The regulator has come under intense criticisms following the shutdown of nearly 40 percent of the 141 companies with various licenses to operate the country’s capital market.

Some of the criticisms have come from customers of these affected who accuse the regulator of looking on while they were exploited and unable to access their locked up investment.

The regulator in a statement announcing the mass license revocation explained that its current investigations point to the lack of resources to pay claims as a result of imprudent use of clients’ funds to fund related parties and high-risk enterprises in ways that breach SEC’s regulations.

Nevertheless, SEC said should any evidence be provided on the culpability of any SEC employee, it will not hesitate to apply sanctions which may include termination of appointment and referral for criminal prosecution.
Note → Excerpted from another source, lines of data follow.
Simulation summary

Compound & Space group & System & Method & Result & expt. \\
\hline
P4Sn3 & P-43m & temperature: 300 & r2SCAN+rVV10 & lattice contribution to the c-axis thermal conductivity at 300 K from Boltzmann transport theory at the r2SCAN level 16.32 W/(m·K) & - \\
Cs2NaInSb2 & Ibam & temperature: 300 & r2SCAN+rVV10 & lattice contribution to the c-axis thermal conductivity at 300 K from Boltzmann transport theory at the r2SCAN level 1.71 W/(m·K) & - \\
Cd4AsPI2 & Pc & temperature: 300 & r2SCAN+rVV10 & lattice contribution to the c-axis thermal conductivity at 300 K from Boltzmann transport theory at the r2SCAN level 0.51 W/(m·K) & - \\
Be3O4Sr & P-62c & temperature: 300 & DFT-r2SCAN & lattice contribution to the c-axis thermal conductivity at 300 K from Boltzmann transport theory at the r2SCAN level 8.84 W/(m·K) & - \\
O2Si & C2/m & temperature: 300 & DFT-r2SCAN & lattice contribution to the c-axis thermal conductivity at 300 K from Boltzmann transport theory at the r2SCAN level 6.74 W/(m·K) & O2Si (phase not stated): thermal conductivity = 10.7 W/(m K) (single crystal, along c, 298 K, crystalline silica, polymorph not named) \\
Be2O4Si & I-42d & temperature: 300, grain: 20 & DFT-r2SCAN & lattice contribution to the c-axis thermal conductivity at 300 K from Boltzmann transport theory at the r2SCAN level 84.28 W/(m·K) & - \\
PPdS & Pbcn & temperature: 300 & r2SCAN+rVV10 & lattice contribution to the c-axis thermal conductivity at 300 K from Boltzmann transport theory at the r2SCAN level 35.38 W/(m·K) & - \\
As2Cd3HgP3Sb3 & P1 & - & DFT-r2SCAN & lattice contribution to the c-axis thermal conductivity at 300 K from Boltzmann transport theory at the r2SCAN level 1.32 W/(m·K) & - \\
AlRhO3 & R3c & temperature: 300 & DFT-r2SCAN & lattice contribution to the c-axis thermal conductivity at 300 K from Boltzmann transport theory at the r2SCAN level 38.50 W/(m·K) & - \\
AsMg2SbZn & P3m1 & temperature: 300 & DFT-r2SCAN & lattice contribution to the c-axis thermal conductivity at 300 K from Boltzmann transport theory at the r2SCAN level 1.11 W/(m·K) & - \\
WMoSe2S2 & Pm & temperature: 300 & r2SCAN+rVV10 & lattice contribution to the c-axis thermal conductivity at 300 K from Boltzmann transport theory at the r2SCAN level 6.84 W/(m·K) & - \\
As2CdMgZn & I41/acd & temperature: 300 & DFT-r2SCAN & lattice contribution to the c-axis thermal conductivity at 300 K from Boltzmann transport theory at the r2SCAN level 0.49 W/(m·K) & - \\
ordered PbSe0.5S0.5 & R-3m & temperature: 300 & r2SCAN+rVV10 & lattice contribution to the c-axis thermal conductivity at 300 K from Boltzmann transport theory at the r2SCAN level 1.41 W/(m·K) & - \\
KNbO2 & P63/mmc & temperature: 300 & DFT-r2SCAN & lattice contribution to the c-axis thermal conductivity at 300 K from Boltzmann transport theory at the r2SCAN level 10.09 W/(m·K) & - \\
BaRbSb & P63/mmc & temperature: 300 & DFT-r2SCAN & lattice contribution to the c-axis thermal conductivity at 300 K from Boltzmann transport theory at the r2SCAN level 1.01 W/(m·K) & - \\
BN & F-43m & temperature: 300, grain: 20 & DFT-r2SCAN & lattice contribution to the c-axis thermal conductivity at 300 K from Boltzmann transport theory at the r2SCAN level 849.69 W/(m·K) & thermal conductivity = 760 W/(m K) (300 K) \\
zinc-blende BeSe & - & temperature: 300 & r2SCAN+rVV10 & lattice contribution to the c-axis thermal conductivity at 300 K from Boltzmann transport theory at the r2SCAN level 105.37 W/(m·K) & - \\
HfO6Ta3 & R-3 & temperature: 300 & DFT-r2SCAN & lattice contribution to the c-axis thermal conductivity at 300 K from Boltzmann transport theory at the r2SCAN level 14.34 W/(m·K) & - \\
PtSeS & F-43m & temperature: 300 & DFT-r2SCAN & lattice contribution to the c-axis thermal conductivity at 300 K from Boltzmann transport theory at the r2SCAN level 36.57 W/(m·K); r2SCAN isotope effect P = (κ_pure − κ_nat)/κ_nat on the lattice thermal conductivity at 300 K 3.4 % & - \\
GaNaTe2 & I4/mcm & temperature: 300 & r2SCAN+rVV10 & lattice contribution to the c-axis thermal conductivity at 300 K from Boltzmann transport theory at the r2SCAN level 2.09 W/(m·K) & - \\
CdCuScTe4Tl2 & Cm & - & DFT-r2SCAN & lattice contribution to the c-axis thermal conductivity at 300 K from Boltzmann transport theory at the r2SCAN level 0.29 W/(m·K) & - \\
BeP2N4 & I-42d & temperature: 300, grain: 20 & DFT-r2SCAN & lattice contribution to the c-axis thermal conductivity at 300 K from Boltzmann transport theory at the r2SCAN level 153.11 W/(m·K) & - \\
AgAuSiTe4Zn & I-4 & temperature: 300 & r2SCAN+rVV10 & lattice contribution to the c-axis thermal conductivity at 300 K from Boltzmann transport theory at the r2SCAN level 0.35 W/(m·K) & - \\
ordered Ga0.2Al0.8P & Cmc21 & temperature: 300, grain: 20 & r2SCAN+rVV10 & lattice contribution to the c-axis thermal conductivity at 300 K from Boltzmann transport theory at the r2SCAN level 45.08 W/(m·K) & - \\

Cleaning up the financial sector mess

The Bank of Ghana’s banking sector reforms has led to the prosecution of some former directors and shareholders of Capital Bank.

The state charged William Ato Essien, founder of defunct Capital Bank, together with three others with 26 offenses leading to the collapse of Capital Bank in 2017.

Also being prosecuted are three others: Rev. Fitzgerald Odonkor (former CEO of the Bank), Tetteh Nettey and Kate Quartey-Papafio (CEO, Reroy Cables) who played various roles at the Bank during its operational period.

The charges leveled against the four include multiple counts of conspiracy to steal, abetment of crime, stealing, and money laundering.

It is expected that at least about 50 more persons would be dragged to court by the state to answer for their various roles in the banking sector crisis which has so far caused the state about GH¢13 billion.